Due to financial instability and steadily increasing fuel prices the aviation sector is forced to further minimize expenditures. This could be done by outsourcing some of the business processes – a practice often exercised in ground handling sector thus contributing towards the expansion of airports and airlines. The thorough analysis of main trends has lead Baltic Ground Services experts to arrive at the conclusion that eventually the aviation ground handling services providers will be impelled to choose between the following two business models: either to turn global by diversifying activities, including smaller airports due to the risks related to dissolving business; or remain as a company servicing a single larger market.
‘Although the steadily increasing air transportation flows naturally contribute to larger ground handling services providers’ profits, many companies wishing to enter or survive in this competitive market are faced with problems related to expansion, market demand for high quality services at extremely low prices, investment issues and prognosis of business perspectives in the nearest future.’, - commented the Head of Sales and Marketing Department of Baltic Ground Services Vitalis Dudys.
The current aviation market is dominated by companies operating according to three distinct business models allowing to identify aircraft ground handling services providers.
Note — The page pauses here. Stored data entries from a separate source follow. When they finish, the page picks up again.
Estimated by a model fitted to DFT

Compound & System & Theory & Result \\
\hline
monoclinic ZrO2 & Sb in place of one Zr atom next to a Cu interstitial & ML-predicted HSE06 & Fermi-level-dependent binding energy at the conduction band's bottom 0.28 eV \\
ZB InP & Ga_P-Ti_In pair & surrogate HSE06 & pair binding energy for a Fermi level at the valence band's top -0.06 eV \\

Machine-learning estimates, not calculations

Crystal & Method & Remark & W$_{sep}$ [J/m^2] \\
\hline
Be (0001)/NiSi (011) & ML-estimated r2SCAN+rVV10 & - & 2.6 \\
TiSi$_2$ (001) (Cmcm)/hexagonal CdS (10-10) & ML-estimated r2SCAN+rVV10 & this method failed a lab check: work of separation & 0.98 \\
SrAs (10-10)/SrBiO$_3$ (010) & ML-estimated r2SCAN+rVV10 & - & 2.18 \\
cubic CdS (100)/BaCu$_2$O$_2$ (001) & ML-estimated r2SCAN+rVV10 & - & 1.47 \\
Fd-3m LiZn(100) on Fm-3m Co2MnSi(110) & ML-estimated r2SCAN+rVV10 & - & 2.35 \\
Im-3m Cs(110) on I4/mcm W5Si3(101) & ML-estimated r2SCAN+rVV10 & - & 0.98 \\
Ag(111) on Si-ended W5Si3(110) (W5Si3 structure) & ML-estimated r2SCAN+rVV10 & this method has passed no lab check, and failed one on pairs that react & 2.07 \\
Pd (100)/LaS (100) & ML-estimated r2SCAN+rVV10 & - & 3.05 \\
Imm2 Cu2GeTe3(101) on P63/mmc Ti2GaC(0001) & ML-estimated r2SCAN+rVV10 & - & 3.11 \\
ScGe (001)/V$_3$Sb (110) & ML-estimated r2SCAN+rVV10 & - & 3.59 \\
Li (110)/Sn-ended 211 MAX-structured Ti$_2$SnC (0001) & ML-estimated r2SCAN+rVV10 & this method has passed no lab check, and failed one on pairs that react & 2.28 \\
SiTe$_2$ (0001)/SnS$_2$ (0001) & ML-estimated r2SCAN+rVV10 & this method failed a lab check: work of separation & 0.3 \\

These calculated values have been blurred a little, so none is exact

At the approximate HSE level, a pair made of a Ca dopant on a Zr site and interstitial H in m-ZrO2 shows an E(-/3-) - E_VBM of 4.27 eV.

At the approximate HSE level, a pair made of a C dopant on an O site and a Ga dopant on a Hf site in monoclinic ordered Hf0.5Zr0.5O2 (space group Pc) (ordered mixed crystal) (remark: the host may rearrange around C_O–Ga_Hf(+5); C_O–Ga_Hf(+5) may not be converged) shows an E(5+/3+) - E_VBM of 2.61 eV.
Surrogate-model predictions

[ML-estimated HSE06] HfO2 (Pca21), Ta on the Hf site complexed with a K interstitial: binding energy (positive if they attract) (between neutral defects) = 1.17 eV
[surrogate HSE06] beta-Si3N4 (P63/m), Br on the N site complexed with a Si-on-N antisite: binding energy (positive if they attract) (Br_N(0) + Si_N(-1) → Br_N–Si_N(-1)) = 0.62 eV
[ML-predicted HSE06] sphalerite (ZnS), Fe interstitial complexed with a H interstitial: binding energy (positive if they attract) (between neutral defects) = 1.68 eV
[estimated HSE06] wurtzite GaN, In on the Ga site complexed with a vacant N site: binding energy (positive if they attract) (In_Ga(0) + v_N(+3) → In_Ga–v_N(+3)) = 0.08 eV
[estimated HSE06] hexagonal BN, F on the N site complexed with a vacant N site: binding energy (positive if they attract) (F_N(+2) + v_N(+1) → F_N–v_N(+3)) = -1.85 eV
[estimated HSE06] anatase (TiO2), I on the O site complexed with a Fe interstitial: binding energy (positive if they attract) (I_O(+1) + Fe_i(+2) → I_O–Fe_i(+3)) = -0.16 eV
[ML-predicted HSE06] C (Fd-3m), O substitutional complexed with a Sb substitutional: binding energy (positive if they attract) (between neutral defects) = 5.8 eV
[ML-estimated HSE06] alpha-quartz SiO2 (P3221), As on Si's site next to Na on Si's site: binding energy (positive if they attract) (As_Si(+1) + Na_Si(-3) → As_Si–Na_Si(-2)) = 3.37 eV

There are companies that belong to airlines and serve airlines only, then there are airport companies and independant ground handling services providers. In the meantime, the ever changing aviation industry and increasing competitiveness may lead to the following sector growth tendencies: liberalisation (de-regulation), privatisation, commercialization and globalization.
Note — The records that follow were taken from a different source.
Estimates for ideal, clean interfaces

ML-r²SCAN+rVV10 predicts that the lanthanum aluminate (11−20)/CuAu (101) interface (remark: this method failed a lab check: a work of adhesion's change between two substrates) has a work of separation of 1.16 J m⁻². ML-r²SCAN+rVV10 gives the SrSi<sub>6</sub>N<sub>8</sub> (100) [Imm2]/thorium silicate (110) [I4<sub>1</sub>/amd] interface a work of separation of 1.82 J m⁻². ML-r²SCAN+rVV10 predicts that the molybdenum disulfide (0001) [R3m]/scandium oxysulfide (0001) [P6<sub>3</sub>/mmc] interface has a work of separation of 0.3 J m⁻². ML-r²SCAN+rVV10 predicts that Fm-3m DyH2(110) on C2/c Cu6Sn5(100) has a work of separation of 1.56 J m⁻². ML-r²SCAN+rVV10 gives the actinium (100) [Fm-3m]/titanium disilicide (021) [Cmcm] interface a work of separation of 2.41 J m⁻². ML-r²SCAN+rVV10 predicts that Pnma IrGe(011) on P-3m1 Ti2O(01-11) has a work of separation of 3.29 J m⁻². ML-r²SCAN+rVV10 predicts that the Cu<sub>2</sub>HgSiS<sub>4</sub> (110) [Pmn2<sub>1</sub>]/lutetium orthovanadate (110) [I4<sub>1</sub>/amd] interface has a work of separation of 0.47 J m⁻². ML-r²SCAN+rVV10 gives the cobalt disilicide (110) [Fm-3m]/silver(III) oxide (110) [Fdd2] interface (remark: this method failed a lab check: work of separation) a work of separation of 4.91 J m⁻². ML-r²SCAN+rVV10 gives P-6m2 TaN(10-10) on P-4m2 HgCdTe2(001) [zincblende (100)] (remark: this method failed a lab check: work of separation) a work of separation of 0.38 J m⁻². ML-r²SCAN+rVV10 predicts that the scandium diboride (10-11) [P6/mmm]/zirconium disilicide (001) [Cmcm] interface has a work of separation of 2.85 J m⁻². ML-r²SCAN+rVV10 gives P63/mmc Ti2AlN(0001) on Pm-3n Nb3Au(110) a work of separation of 4.51 J m⁻². ML-r²SCAN+rVV10 predicts that the Ag<sub>2</sub>SiS<sub>3</sub> (10-1) [P2<sub>1</sub>/c]/lanthanum oxide (0001) [P-3m1] interface has a work of separation of 0.49 J m⁻². ML-r²SCAN+rVV10 predicts that the Ni<sub>3</sub>Ge (111) [Pm-3m]/selenium dioxide (100) [P4<sub>2</sub>/mbc] interface (remark: this method failed a lab check: work of separation) has a work of separation of 0.67 J m⁻². ML-r²SCAN+rVV10 predicts that the HfIr<sub>3</sub> (111) [Pm-3m]/arsenic (0001) [R-3m] interface has a work of separation of 2.38 J m⁻². ML-r²SCAN+rVV10 predicts that the copper(I) chloride (111)A [F-43m]/sodium oxide (111) [Fm-3m] interface has a work of separation of 0.32 J m⁻². ML-r²SCAN+rVV10 predicts that the Mo<sub>3</sub>Ge (110) [Pm-3n]/PdCoO<sub>2</sub> (01-12) [R-3m] interface has a work of separation of 3.2 J m⁻².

Surrogate-model predictions

| formula | theory | remark | work of separation [J/m²] |
|---|---|---|---|
| HgPo(110)/Rh<sub>2</sub>S<sub>3</sub>(100) interface | surrogate r²SCAN+rVV10 | this method failed a lab check: work of separation | 1.06 |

Rough figures, taken from calculations and perturbed at random

According to approximate HSE06 hybrid DFT, a La-on-Hf substitution paired with a Ta-on-Hf substitution in hafnium(IV) oxide [Pca2_1] (remark: some electrons of La_Hf–Ta_Hf(-4) may be the host's own; La_Hf–Ta_Hf(-4) may not be converged; some electrons of Ta_Hf(-3) may be the host's own) has an association energy (positive means attraction) for (La(Hf)–Ta(Hf))^{4-} from La(Hf)^{1-} + Ta(Hf)^{3-} of 0.13 eV.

Surrogate-model predictions

{"compound": "interface between Au(001) and Ti-ended 211 MAX-type Ti₂SC(0001)", "method": "ML-r2SCAN+rVV10", "remark": "this method has passed no lab check, and failed one on pairs that react", "reversible work per unit area to separate the interface into two free surfaces [J m⁻²]": 4.39}
{"compound": "Fm-3m Ir(110) on P42/nmc Zn3P2(001)", "method": "ML-r2SCAN+rVV10", "remark": "this method failed a lab check: work of separation", "work per unit area to separate the interface into two free surfaces [J m⁻²]": 3.45}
These calculated values have been blurred a little, so none is exact.

With the approximate PBE0 functional, the (2-/4-) thermodynamic transition level above the valence band edge for a Si monovacancy neighboring a Hf dopant on a Si site (VSi–HfSi) in beta-silicon nitride (remark: the host may rearrange around Hf_Si–v_Si(-2); Hf_Si–v_Si(-4) may not be converged; Hf_Si–v_Si can rearrange into a lower defect) works out to about 3.19 eV.
System: Ru hopping between interstitial positions in bixbyite indium oxide (4+ charge state, unpaired electrons: 2) (remark: The lowest form's or the saddle's largest moves, in the smaller cell and then in HSE06, add up to over 0.8 Å, so HSE06's value is less sure); functional: approximate hybrid DFT (HSE06); E_mig for 3D diffusion: about 1.6 eV.
We report the approximate r2SCAN+rVV10 with HSE06 band edges ΔEc (PtTeSe relative to GaS) for PtTeSe on GaS as -1.08 eV.
According to approximate hybrid DFT (HSE06), the (2+/0) thermodynamic transition level above the valence band edge for a native O interstitial neighboring a native O interstitial (O_i–O_i) in monoclinic IGZO (InGaZnO4) (No. 10, ordered arrangement of the alloy atoms) equals 0.8 eV.
Note that the approximate hybrid DFT (HSE06) ΔEm ([1 0 0] direction) for In migration by the interstitial mechanism in HfZrO4 (Pc, ordered ferroelectric, charge +3) (remark: r2SCAN's barrier changed by +0.40 eV from the smaller supercell to the larger, so it may not be converged in the cell's size) is 2.44 eV.
Approximate hybrid DFT (HSE06) predicts the metastable (0/-) thermodynamic transition level below the conduction band edge for a vacancy of Zr next to interstitial H in ZrSiO4 (I41/amd) (remark: the host may rearrange around v_Zr–H_i(0)) to be about 5.6 eV.
For an O interstitial defect neighboring a Sb dopant on a Si site (O_i–Sb_Si) in zinc-blende Si0.5Ge0.5 (ordered arrangement of the alloy atoms), the E_bind (neutral defects, > 0 is attractive) at the approximate hybrid DFT (HSE06) level of theory is about 0.04 eV.
Approximate DFT (r2SCAN) puts the metastable (5+/4+) thermodynamic transition level above the valence band edge for a N dopant on an O site neighboring a N dopant on an O site (NO–NO) in anatase (titanium dioxide) (remark: a level of N_O–N_O may be missing) at 0.18 eV.
Question: For Be migration by the interstitial mechanism in CaF2 (Fm-3m, fluorite-type, charge +2), what is the E_mig for 3D diffusion in approximate hybrid DFT (HSE06)? Answer: about 1.38 eV.
This section concerns vacancy-assisted diffusion of substitutional Pd on Ni sites in fluorite-type nickel disilicide (remark: In r2SCAN the search met a form with two or more host atoms on other elements' sites, 2.0 eV under the path's top), whose highest solute-jump saddle-point energy Esp in approximate DFT (r2SCAN) is about 3.48 eV.
For a system consisting of BaO2 (110) deposited on Sr4As2O (110), the approximate r2SCAN+rVV10 with HSE06 band edges ΔEv (BaO2 relative to Sr4As2O) is -2.79 eV.
Note on an O interstitial defect neighboring a Ge dopant on a Si site (O_i–Ge_Si) in 4H-silicon carbide (No. 186): E_bind (Ge_Si^× + O_i^• ⇌ (Ge_Si-O_i)^•, > 0 is attractive) with approximate hybrid DFT (HSE06) is about -0.15 eV.
Applied to magnesium in aluminum at 850 K, approximate DFT (r2SCAN) gives the ΔE_seg (deepest site) as -0.72 eV.
With exchange and correlation described by approximate PBE0, the E_bind (C_O^•••• + Zn_In′ ⇌ (C_O-Zn_In)^•••, > 0 is attractive) for a Zn dopant on an In site neighboring a C dopant on an O site (ZnIn–CO) in cubic indium oxide (remark: the host may rearrange around C_O(+4)) is 2.53 eV.
The E_mig for 3D diffusion that approximate DFT (r2SCAN) assigns to Au hopping between interstitial positions in bixbyite indium oxide (1+ charge state) is about 0.7 eV.

Machine-learning estimates, not calculations

[ML-predicted HSE06] beta-Ga2O3, Sn–Ni complex (Sn_{Ga}–Ni_{i}) (remark: shallow levels aren't counted): (2+/+) thermodynamic transition level below the conduction band edge = 1.44 eV
[ML-predicted HSE06] α-quartz SiO2 (space group P3221, trigonal), P–Y complex (P_{Si}–Y_{Si}) (remark: shallow levels aren't counted): donor ionization energy (+/0) = 6.63 eV
[ML-estimated HSE06] wurtzite AlN (space group P63mc), interstitial H next to interstitial N (remark: shallow levels aren't counted): (0/2−) thermodynamic transition level below the conduction band edge = 1.33 eV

Surrogate-model predictions

cubic V₃Sb (100)/orthorhombic VB (010) stack by surrogate r2SCAN+rVV10 => work of separation 5.17 J/m²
Wherever a method is named below, the value is a machine-learned estimate of what it would give, not a calculation or measurement. Some random noise has been added.

The estimated r2SCAN functional places the interface segregation energy for B on the Si sublattice where amorphous Y0.8Sr0.2O1.4 meets Si(001) (remark: an idealized interface; a learned potential made the glass) at about -0.4 eV.
In this work, the binding energy Eb for neutral defects (energy cost of separating the pair) for substitutional Fe adjacent to substitutional Zr (Fe_Si–Zr_Si) in Si (silicon) at the estimated HSE06 level is 1.7 eV.
Entry for C on Ge's site next to Na on Ge's site in zinc-blende SiGe (F-43m, an ordered alloy): estimated HSE06 E_bind for neutral pair from neutral constituents (positive = bound) = 0.17 eV.
Note on a film of CuAu(101) on Zr-terminated ZrB2(0001) with 6.4 atoms of S per square nanometre at the interface (remark: this method has passed no lab check, and failed one on pairs that react): impurity-modified work of separation with estimated r²SCAN+rVV10 is 1.1 J/m².
In this work, the binding energy (positive if they attract) (between neutral defects) for the Y–Mo complex (Y_{Si}–Mo_{Si}) in Si at the estimated HSE06 level is 2.84 eV.
The estimated HSE06 number for the trap binding energy (last interstitial only, all species neutral, positive if trapped) of the complex formed when a single Pd interstitial joins a vacancy with one Se on neighbouring lattice sites in Ge (germanium) is 2.8 eV.
Based on estimated r2SCAN, the dopant segregation energy (best interface site relative to the semiconductor interior, negative if the interface is preferred) for the Li interstitial at the buried interface of amorphous Ca0.8Ge0.2O1.2-covered SiGe(001) (remark: an idealized interface; a learned potential made the glass) is estimated at -1.3 eV.
The estimated HSE06 number for the binding energy (positive if they attract) (between neutral defects) of the complex formed by Te at a substitutional site and Cr in an interstitial position in α-germanium is 0.41 eV.
Surrogate-model predictions

Task: estimate the ML-r²SCAN+rVV10 result for the PdHg(101)/AlGaN2(010) [wurtzite (10-10)] interface (remark: this method failed a lab check: work of separation).
Answer: work of separation 1.79 J/m²

Q: What does ML-r²SCAN+rVV10 give for Pm-3m ZrRu(100) on Pm-3m YPd3(100)?
A: The work of separation is 4.44 J/m².

Task: estimate the ML-r²SCAN+rVV10 result for Pm-3m PdCu3(100) on Pnma IrGe(011).
Answer: work of separation 2.9 J/m²

Q: What does ML-r²SCAN+rVV10 give for the CaTi2O4(001)/Mg2SiO4(100) interface (remark: this method failed a lab check: work of separation)?
A: The work of separation is 2.19 J/m².

Task: estimate the ML-r²SCAN+rVV10 result for Fm-3m Cu(111) on I4/mmm Pt2Si(101).
Answer: work of separation 2.94 J/m²

Task: estimate the ML-r²SCAN+rVV10 result for the Hf5Te4(110)/BiO2(100) interface (remark: this method failed a lab check: work of separation).
Answer: work of separation 1.5 J/m²

Task: estimate the ML-r²SCAN+rVV10 result for the GaF3(10-14)/BeSiN2(010) interface.
Answer: work of separation 2.43 J/m²

Task: estimate the ML-r²SCAN+rVV10 result for the MoC(11-20)/PrB6(111) interface.
Answer: work of separation 3.3 J/m²

Task: estimate the ML-r²SCAN+rVV10 result for the Na(110)/IrO2(101) interface.
Answer: work of separation 2.27 J/m²

Q: What does ML-r²SCAN+rVV10 give for the FeCo(110)/HfSi2(001) interface?
A: The work of separation is 3.96 J/m².

Task: estimate the ML-r²SCAN+rVV10 result for the LaMg(100)/Cr5B3(112) interface.
Answer: work of separation 3.05 J/m²

Task: estimate the ML-r²SCAN+rVV10 result for P-6m2 NbN(10-10) on P2/c ScTaO4(110) (remark: this method failed a lab check: work of separation).
Answer: work of separation 1.19 J/m²

Task: estimate the ML-r²SCAN+rVV10 result for the ZrPtGe(100)/Cr5B3(112) interface.
Answer: work of separation 4.23 J/m²

Task: estimate the ML-r²SCAN+rVV10 result for Zr(0001) in contact with B-terminated aluminium diboride-type HfB2(0001) (remark: this method has passed no lab check, and failed one on pairs that react).
Answer: work of separation 7.8 J/m²

Task: estimate the ML-r²SCAN+rVV10 result for I41/amd YVO4(100) on Fdd2 Ba3P4(010).
Answer: work of separation 0.76 J/m²

Q: What does ML-r²SCAN+rVV10 give for Pm-3m ScAl3(100) on P4/nmm ZrS(001)?
A: The work of separation is 0.96 J/m².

‘The ground handling services sector will be highly affected by the globalization process. The service spectrum will significantly expand geographically and companies will be forced to increase their capabilities by adding new airports and services, even such that are not directly related to flights (security, terminal maintenance and cleaning, etc.)’, - noted V.Dudys.
Ground handling services providers will be also compelled to adapt to new generation airports’ requirements. For quite a while now airports have been adjusting and renewing their infrastructure to suit aircraft such as A380 and B787. These changes will call for additional input from ground handling companies too. Not only will they be pressured to adjust to the new model aircraft, varied infrastructure, different technical and personnel management but also very large investments. Higher effectiveness and productivity will positively effect the levels of quality in ground handling services.
Baltic Ground Services experts have pointed out that in 2001 airlines’ ground handling companies accounted for 59% of the entire ground handling services market while in 2003 the percentage dropped to 50%. Currently independent ground handling services providers already occupy more than 40% of the market and are expected to expand their dominance by employing the one stop shop principle.